First, load the model on the CPU first, and then wrap it with DDP.

torch.distributed.init_process_group("nccl", init_method="env://")
local_rank = int(os.environ.get("LOCAL_RANK"))
world_size = torch.distributed.get_world_size()
torch.cuda.set_device(local_rank)  # Set up the device for this process.
torch.cuda.empty_cache()  

model = net()
model.load_state_dict(torch.load(model_ckpt_path, map_location="cpu"))

device = torch.cuda.current_device()
model = model.to(device)
ddp_model = DistributedDataParallel(model, device_ids=[local_rank])

Second, wrap the model with DPP first and then load the weight to ddp_model.module on each process.

torch.distributed.init_process_group("nccl", init_method="env://")
local_rank = int(os.environ.get("LOCAL_RANK"))
world_size = torch.distributed.get_world_size()
torch.cuda.set_device(local_rank)  # Set up the device for this process.
torch.cuda.empty_cache()  

device = torch.cuda.current_device()
model = net().to(device)
ddp_model = DistributedDataParallel(model, device_ids=[local_rank])

ddp_model.module.load_state_dict(
                torch.load(model_ckpt_path, map_location=torch.device('cuda', device)))

torch.distributed.barrier()  #waiting for all processes to complete the ckpt loading.

Is there any difference in the result of them?

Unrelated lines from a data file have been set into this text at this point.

compound & space group & case & method & remark & net magnetic moment [μB/atom] \\
\hline
ordered Mn$_3$Si$_{0.75}$Ge$_{0.25}$ & #221 & - & hybrid DFT (HSE06) & doubtful: the run may have ended in a false, metastable or unconverged electronic or spin state & 0.75 \\
Fe1 La2 O6 Sn1 & #148 & - & HSEsol & not the ground state & 0.40 \\
(100) Au1 Mn1 O3 surface & #11 & d$_{slab}$ = 8.9 Å & HISS & not the ground state & 0.80 \\
(100) Co2 Ge2 Pd1 surface & #127 & d$_{slab}$ = 13.6 Å & DFT (r2SCAN) & doubtful & 0.22 \\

I personally preferred with second way, since I can wrap the load_ckpt method in an trainer class.

In the document of DistributedDataParallel, there’s a warning says:

You should never try to change your model’s parameters after wrapping up your model with DistributedDataParallel . Because, when wrapping up your model with DistributedDataParallel , the constructor of DistributedDataParallel will register the additional gradient reduction functions on all the parameters of the model itself at the time of construction. If you change the model’s parameters afterwards, gradient reduction functions no longer match the correct set of parameters.

So I think the first way should be the safer way.